» Passage
++++++++
Suggestion: editing markdown documents

I very much like the way in which markdown documents behave in DEVONthink To Go – there is a very natural way of switching between displaying them with formatting and editing them as plain-text. (In fact, this is superior to the behaviour of the desktop version of DEVONthink.) However, the process of editing a markdown document is made much more cumbersome by the fact that Apple’s default keyboard makes it time-consuming to get to the various symbols one needs to use (asterisks, underscores, and so forth). Some other iOS applications that are designed for working with markdown put these symbols in an additional bar that floats above the keyboard and allows for immediate access, without switching to the various additional keyboards containing these other symbols. Could you perhaps add something similar to DEVONthink To Go?

Thank you for this suggestion. Noted.

(Not to discourage this effort by any means, but there is an iOS keyboard that adds some markdown markup — personally I prefer being able to use a different keyboard and have access to handy markup symbols so I’d rather have it in-app, but just throwing it out there as an alternative for people in a bind now.

I don’t know if the keyboard I saw worked on iPhone and iPad, I think it may be iPhone-only because I recently looked for some alternative keyboards on my iPad and only came up with a couple.)
++++++++
Answer these from the forum thread on markdown editing:
(a) Which two symbols are named as time-consuming to reach on Apple's default keyboard?
(b) Where do some other iOS applications place the markdown symbols?
(c) On which device did the writer who mentions an iOS keyboard with markdown markup recently look for alternative keyboards?

» The data
++++++++
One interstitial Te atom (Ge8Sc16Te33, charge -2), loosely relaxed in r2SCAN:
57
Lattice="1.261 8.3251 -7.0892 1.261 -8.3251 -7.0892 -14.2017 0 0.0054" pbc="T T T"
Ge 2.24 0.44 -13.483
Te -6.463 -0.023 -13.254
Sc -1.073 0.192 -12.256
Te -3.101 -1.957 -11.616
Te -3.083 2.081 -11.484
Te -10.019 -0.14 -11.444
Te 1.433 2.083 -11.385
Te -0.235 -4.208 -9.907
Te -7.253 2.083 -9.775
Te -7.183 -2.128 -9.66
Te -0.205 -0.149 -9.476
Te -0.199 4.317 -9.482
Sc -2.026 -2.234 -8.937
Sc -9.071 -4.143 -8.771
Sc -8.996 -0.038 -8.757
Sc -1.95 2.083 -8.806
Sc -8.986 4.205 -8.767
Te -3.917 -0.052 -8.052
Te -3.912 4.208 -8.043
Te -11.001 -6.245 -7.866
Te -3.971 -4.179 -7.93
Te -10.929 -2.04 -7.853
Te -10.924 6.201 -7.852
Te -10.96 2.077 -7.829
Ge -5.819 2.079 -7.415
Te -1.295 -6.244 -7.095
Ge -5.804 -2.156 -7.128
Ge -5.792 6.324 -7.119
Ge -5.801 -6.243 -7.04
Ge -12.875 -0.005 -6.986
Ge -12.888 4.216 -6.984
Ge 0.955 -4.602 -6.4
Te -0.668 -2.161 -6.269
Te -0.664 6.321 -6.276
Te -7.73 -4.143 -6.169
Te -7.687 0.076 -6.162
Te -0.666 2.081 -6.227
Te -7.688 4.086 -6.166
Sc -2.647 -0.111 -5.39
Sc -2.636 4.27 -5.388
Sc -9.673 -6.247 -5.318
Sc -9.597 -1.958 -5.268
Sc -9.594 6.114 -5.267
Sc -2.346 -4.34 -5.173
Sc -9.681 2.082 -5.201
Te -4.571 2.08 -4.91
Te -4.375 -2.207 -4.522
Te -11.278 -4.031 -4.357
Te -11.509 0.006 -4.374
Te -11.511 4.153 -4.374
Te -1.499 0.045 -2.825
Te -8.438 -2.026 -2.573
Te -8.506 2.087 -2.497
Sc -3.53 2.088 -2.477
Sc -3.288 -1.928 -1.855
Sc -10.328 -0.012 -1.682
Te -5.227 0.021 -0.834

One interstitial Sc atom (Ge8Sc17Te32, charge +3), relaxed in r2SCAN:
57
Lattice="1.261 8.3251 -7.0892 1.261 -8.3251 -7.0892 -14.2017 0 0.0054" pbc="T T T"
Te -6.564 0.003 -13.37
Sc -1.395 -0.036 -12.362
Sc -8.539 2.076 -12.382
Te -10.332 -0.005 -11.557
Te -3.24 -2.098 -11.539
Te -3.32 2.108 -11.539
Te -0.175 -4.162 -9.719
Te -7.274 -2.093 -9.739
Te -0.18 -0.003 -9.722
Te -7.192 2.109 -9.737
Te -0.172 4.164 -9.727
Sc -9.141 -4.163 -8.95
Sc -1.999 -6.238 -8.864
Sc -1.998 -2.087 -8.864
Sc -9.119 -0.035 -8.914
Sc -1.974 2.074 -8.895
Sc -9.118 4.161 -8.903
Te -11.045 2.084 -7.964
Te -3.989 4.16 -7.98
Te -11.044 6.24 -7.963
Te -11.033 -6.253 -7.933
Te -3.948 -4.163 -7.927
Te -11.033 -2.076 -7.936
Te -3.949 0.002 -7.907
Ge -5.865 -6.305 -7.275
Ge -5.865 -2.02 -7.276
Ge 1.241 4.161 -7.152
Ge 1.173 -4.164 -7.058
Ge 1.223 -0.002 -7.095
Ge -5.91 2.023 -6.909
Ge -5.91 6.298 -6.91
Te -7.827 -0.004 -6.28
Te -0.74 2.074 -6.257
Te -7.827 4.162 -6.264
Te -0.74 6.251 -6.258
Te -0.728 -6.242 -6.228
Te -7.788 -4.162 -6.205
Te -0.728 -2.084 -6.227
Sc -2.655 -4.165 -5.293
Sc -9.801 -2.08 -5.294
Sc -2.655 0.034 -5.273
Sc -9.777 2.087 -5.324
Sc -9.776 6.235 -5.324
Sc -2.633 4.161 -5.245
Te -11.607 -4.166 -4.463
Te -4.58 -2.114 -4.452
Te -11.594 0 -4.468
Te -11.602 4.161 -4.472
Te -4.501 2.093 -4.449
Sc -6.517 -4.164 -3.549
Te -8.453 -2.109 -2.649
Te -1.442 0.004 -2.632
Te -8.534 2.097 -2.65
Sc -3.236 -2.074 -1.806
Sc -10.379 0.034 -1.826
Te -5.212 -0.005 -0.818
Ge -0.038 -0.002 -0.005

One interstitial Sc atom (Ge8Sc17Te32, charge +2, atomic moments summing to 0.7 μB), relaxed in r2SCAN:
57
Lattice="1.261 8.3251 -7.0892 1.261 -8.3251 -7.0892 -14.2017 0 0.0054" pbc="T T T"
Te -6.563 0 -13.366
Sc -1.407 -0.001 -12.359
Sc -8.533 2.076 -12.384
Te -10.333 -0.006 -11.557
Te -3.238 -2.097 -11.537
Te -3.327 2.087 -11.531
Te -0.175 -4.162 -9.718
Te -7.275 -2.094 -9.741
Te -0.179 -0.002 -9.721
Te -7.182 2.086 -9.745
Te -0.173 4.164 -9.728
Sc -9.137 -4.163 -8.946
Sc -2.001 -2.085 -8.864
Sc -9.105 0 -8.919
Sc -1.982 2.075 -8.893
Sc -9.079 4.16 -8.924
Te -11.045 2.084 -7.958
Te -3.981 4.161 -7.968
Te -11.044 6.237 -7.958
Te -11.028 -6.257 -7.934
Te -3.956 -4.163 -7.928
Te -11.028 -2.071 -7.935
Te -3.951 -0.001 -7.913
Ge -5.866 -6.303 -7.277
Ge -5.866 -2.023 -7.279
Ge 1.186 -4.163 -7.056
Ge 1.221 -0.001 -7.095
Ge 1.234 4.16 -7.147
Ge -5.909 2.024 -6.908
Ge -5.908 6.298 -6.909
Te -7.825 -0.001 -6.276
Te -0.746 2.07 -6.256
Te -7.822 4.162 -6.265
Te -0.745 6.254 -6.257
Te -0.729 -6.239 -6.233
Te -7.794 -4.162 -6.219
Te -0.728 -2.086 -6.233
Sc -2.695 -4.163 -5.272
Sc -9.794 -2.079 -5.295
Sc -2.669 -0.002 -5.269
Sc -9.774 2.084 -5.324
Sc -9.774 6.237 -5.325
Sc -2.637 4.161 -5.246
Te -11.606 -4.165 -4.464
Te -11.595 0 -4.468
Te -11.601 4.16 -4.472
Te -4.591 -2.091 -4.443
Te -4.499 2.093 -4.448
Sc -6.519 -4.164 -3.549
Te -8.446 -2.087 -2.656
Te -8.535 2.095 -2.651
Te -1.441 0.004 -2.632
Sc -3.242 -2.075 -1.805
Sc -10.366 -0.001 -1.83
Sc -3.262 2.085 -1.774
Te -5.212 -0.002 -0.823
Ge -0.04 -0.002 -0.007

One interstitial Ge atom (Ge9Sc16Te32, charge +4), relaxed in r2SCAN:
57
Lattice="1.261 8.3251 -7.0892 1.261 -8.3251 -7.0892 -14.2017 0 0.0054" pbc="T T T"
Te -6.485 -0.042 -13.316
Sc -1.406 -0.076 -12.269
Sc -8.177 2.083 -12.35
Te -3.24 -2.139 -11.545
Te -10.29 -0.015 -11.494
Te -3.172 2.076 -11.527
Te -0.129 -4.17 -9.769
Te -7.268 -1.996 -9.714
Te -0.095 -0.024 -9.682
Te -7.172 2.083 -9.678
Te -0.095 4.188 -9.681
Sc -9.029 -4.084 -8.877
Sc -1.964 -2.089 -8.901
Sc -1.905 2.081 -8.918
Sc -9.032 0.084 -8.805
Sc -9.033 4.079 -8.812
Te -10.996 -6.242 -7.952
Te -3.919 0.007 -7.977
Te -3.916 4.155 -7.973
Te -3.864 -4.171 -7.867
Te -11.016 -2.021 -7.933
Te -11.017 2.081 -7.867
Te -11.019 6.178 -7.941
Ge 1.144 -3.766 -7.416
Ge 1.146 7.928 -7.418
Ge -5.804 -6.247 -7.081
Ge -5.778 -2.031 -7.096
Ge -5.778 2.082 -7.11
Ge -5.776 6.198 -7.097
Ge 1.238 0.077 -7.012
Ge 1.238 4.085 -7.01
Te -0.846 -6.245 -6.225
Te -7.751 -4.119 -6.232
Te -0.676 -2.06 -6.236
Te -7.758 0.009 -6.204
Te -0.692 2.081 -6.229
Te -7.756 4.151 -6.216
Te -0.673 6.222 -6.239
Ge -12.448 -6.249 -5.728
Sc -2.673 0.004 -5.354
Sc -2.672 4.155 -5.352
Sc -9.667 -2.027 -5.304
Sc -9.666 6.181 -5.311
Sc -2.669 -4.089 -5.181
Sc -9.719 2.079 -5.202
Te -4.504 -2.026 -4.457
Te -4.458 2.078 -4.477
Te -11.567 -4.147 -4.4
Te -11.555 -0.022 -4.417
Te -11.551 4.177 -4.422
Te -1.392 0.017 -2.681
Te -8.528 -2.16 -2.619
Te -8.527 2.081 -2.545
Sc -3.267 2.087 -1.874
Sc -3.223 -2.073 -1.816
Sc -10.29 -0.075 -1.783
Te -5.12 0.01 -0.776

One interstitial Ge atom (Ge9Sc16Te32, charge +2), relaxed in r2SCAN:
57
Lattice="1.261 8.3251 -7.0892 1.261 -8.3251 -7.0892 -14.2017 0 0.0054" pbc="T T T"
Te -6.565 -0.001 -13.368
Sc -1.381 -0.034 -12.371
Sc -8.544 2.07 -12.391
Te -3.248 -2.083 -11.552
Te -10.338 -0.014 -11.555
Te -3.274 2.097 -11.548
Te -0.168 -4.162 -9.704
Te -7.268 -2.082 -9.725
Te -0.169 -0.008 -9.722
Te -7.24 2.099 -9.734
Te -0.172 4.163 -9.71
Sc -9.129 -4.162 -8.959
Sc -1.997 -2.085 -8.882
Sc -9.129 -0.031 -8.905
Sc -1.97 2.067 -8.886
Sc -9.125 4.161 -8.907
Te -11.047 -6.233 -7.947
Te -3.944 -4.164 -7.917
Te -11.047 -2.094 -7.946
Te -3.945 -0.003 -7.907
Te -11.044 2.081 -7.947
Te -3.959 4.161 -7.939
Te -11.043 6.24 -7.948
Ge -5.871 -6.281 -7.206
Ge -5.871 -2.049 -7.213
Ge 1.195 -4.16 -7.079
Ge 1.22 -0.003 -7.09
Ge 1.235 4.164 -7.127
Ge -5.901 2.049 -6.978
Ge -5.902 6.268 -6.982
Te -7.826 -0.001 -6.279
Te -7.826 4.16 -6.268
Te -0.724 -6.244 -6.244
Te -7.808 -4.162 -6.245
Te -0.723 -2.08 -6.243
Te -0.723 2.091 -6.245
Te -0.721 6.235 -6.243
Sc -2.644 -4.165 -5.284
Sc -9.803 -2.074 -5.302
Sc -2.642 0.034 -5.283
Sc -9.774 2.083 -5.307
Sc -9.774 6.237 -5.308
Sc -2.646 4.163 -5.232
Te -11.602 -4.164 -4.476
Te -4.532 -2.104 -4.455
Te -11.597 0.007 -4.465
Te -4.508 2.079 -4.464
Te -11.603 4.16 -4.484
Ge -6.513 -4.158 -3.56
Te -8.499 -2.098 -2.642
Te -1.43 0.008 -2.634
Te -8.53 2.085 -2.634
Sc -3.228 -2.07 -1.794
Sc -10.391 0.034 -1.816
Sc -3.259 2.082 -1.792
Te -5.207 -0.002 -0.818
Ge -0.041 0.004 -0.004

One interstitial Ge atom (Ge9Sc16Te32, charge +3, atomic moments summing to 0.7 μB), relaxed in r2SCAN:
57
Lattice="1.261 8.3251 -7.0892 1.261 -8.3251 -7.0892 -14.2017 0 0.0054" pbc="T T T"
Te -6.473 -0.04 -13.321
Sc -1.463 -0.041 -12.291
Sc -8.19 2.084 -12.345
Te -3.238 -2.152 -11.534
++++++++
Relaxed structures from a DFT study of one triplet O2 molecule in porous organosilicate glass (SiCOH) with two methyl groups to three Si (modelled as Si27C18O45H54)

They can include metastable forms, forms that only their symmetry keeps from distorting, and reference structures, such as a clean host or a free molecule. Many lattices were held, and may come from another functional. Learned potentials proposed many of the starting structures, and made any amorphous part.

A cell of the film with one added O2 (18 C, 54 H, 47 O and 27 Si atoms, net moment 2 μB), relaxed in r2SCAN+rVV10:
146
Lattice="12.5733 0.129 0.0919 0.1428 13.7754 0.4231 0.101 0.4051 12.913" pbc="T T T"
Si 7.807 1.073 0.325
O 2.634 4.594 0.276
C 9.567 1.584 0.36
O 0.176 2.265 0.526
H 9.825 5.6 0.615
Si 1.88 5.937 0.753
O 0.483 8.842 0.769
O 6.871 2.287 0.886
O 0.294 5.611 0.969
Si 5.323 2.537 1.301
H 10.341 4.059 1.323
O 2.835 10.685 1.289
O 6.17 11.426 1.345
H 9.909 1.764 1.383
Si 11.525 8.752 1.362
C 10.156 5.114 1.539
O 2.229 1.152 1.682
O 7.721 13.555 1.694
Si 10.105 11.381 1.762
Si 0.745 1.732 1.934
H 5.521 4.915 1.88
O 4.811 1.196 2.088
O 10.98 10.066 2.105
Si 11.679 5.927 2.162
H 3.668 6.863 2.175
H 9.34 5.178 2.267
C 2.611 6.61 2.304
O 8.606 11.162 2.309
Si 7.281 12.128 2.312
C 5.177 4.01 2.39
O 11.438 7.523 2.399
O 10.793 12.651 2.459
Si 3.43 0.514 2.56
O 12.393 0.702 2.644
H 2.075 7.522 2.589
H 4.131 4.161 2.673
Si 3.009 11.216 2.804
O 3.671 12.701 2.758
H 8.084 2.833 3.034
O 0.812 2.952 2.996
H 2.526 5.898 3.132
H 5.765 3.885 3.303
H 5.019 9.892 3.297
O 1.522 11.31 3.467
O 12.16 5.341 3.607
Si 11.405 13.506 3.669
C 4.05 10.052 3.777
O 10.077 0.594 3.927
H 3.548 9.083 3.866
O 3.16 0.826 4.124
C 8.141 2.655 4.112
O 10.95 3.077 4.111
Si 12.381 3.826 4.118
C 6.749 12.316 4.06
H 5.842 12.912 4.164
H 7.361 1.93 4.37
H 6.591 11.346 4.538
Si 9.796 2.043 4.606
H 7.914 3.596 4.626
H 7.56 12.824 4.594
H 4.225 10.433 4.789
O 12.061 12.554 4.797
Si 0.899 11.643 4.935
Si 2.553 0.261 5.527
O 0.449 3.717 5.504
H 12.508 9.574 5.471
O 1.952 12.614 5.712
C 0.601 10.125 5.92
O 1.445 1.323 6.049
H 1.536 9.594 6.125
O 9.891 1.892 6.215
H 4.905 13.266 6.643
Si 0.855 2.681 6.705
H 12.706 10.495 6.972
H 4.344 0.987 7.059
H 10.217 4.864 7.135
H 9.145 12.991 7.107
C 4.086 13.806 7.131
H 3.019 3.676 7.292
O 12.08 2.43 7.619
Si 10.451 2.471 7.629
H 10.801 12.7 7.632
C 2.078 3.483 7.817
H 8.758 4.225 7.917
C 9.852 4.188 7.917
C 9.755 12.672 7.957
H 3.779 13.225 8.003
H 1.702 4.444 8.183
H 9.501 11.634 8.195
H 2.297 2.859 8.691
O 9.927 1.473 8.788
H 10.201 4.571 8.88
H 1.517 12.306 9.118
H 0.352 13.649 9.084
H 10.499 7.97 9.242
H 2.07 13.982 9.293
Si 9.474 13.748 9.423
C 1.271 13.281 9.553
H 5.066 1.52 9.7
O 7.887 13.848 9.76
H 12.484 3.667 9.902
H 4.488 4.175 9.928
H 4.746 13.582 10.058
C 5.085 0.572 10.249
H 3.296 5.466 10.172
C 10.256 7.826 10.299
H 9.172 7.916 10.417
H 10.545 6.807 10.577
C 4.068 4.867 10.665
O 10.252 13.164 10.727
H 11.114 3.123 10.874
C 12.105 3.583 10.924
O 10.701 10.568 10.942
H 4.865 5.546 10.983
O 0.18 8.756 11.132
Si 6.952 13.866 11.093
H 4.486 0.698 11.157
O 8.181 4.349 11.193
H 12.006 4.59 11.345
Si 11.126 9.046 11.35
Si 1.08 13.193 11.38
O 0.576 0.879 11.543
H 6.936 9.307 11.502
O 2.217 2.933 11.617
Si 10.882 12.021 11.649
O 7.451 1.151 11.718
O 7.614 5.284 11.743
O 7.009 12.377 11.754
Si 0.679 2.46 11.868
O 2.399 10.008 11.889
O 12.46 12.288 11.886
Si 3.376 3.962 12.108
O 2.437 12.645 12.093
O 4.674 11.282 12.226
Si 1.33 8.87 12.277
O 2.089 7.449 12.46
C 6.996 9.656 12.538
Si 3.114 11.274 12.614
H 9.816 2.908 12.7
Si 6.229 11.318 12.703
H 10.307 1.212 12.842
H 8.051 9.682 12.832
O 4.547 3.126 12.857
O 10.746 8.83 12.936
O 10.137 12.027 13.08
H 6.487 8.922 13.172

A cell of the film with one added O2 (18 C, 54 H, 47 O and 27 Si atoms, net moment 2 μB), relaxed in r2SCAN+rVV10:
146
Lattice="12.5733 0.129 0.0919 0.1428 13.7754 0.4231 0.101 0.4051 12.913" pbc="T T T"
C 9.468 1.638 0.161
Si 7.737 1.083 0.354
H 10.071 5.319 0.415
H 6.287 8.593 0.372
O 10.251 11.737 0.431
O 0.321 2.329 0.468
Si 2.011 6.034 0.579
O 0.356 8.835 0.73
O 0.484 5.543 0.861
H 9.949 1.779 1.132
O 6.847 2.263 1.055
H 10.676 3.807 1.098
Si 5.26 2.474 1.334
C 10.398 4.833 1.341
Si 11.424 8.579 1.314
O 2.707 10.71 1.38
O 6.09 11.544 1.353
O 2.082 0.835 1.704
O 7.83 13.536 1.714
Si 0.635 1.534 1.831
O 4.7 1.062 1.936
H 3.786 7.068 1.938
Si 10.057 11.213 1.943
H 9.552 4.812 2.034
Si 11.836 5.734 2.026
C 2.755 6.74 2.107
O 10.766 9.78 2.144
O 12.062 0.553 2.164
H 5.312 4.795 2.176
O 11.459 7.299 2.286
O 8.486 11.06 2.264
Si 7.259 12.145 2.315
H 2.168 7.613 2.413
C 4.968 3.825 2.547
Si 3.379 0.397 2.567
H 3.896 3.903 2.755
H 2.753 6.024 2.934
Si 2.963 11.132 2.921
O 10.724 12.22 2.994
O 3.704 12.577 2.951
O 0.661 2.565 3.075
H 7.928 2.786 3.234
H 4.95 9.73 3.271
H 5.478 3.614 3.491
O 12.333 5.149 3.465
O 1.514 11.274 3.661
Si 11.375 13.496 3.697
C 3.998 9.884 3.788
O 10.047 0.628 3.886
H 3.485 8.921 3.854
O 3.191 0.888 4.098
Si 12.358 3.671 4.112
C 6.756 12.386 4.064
++++++++
» Answer
(a) Asterisks and underscores.
(b) In an additional bar that floats above the keyboard.
(c) On an iPad.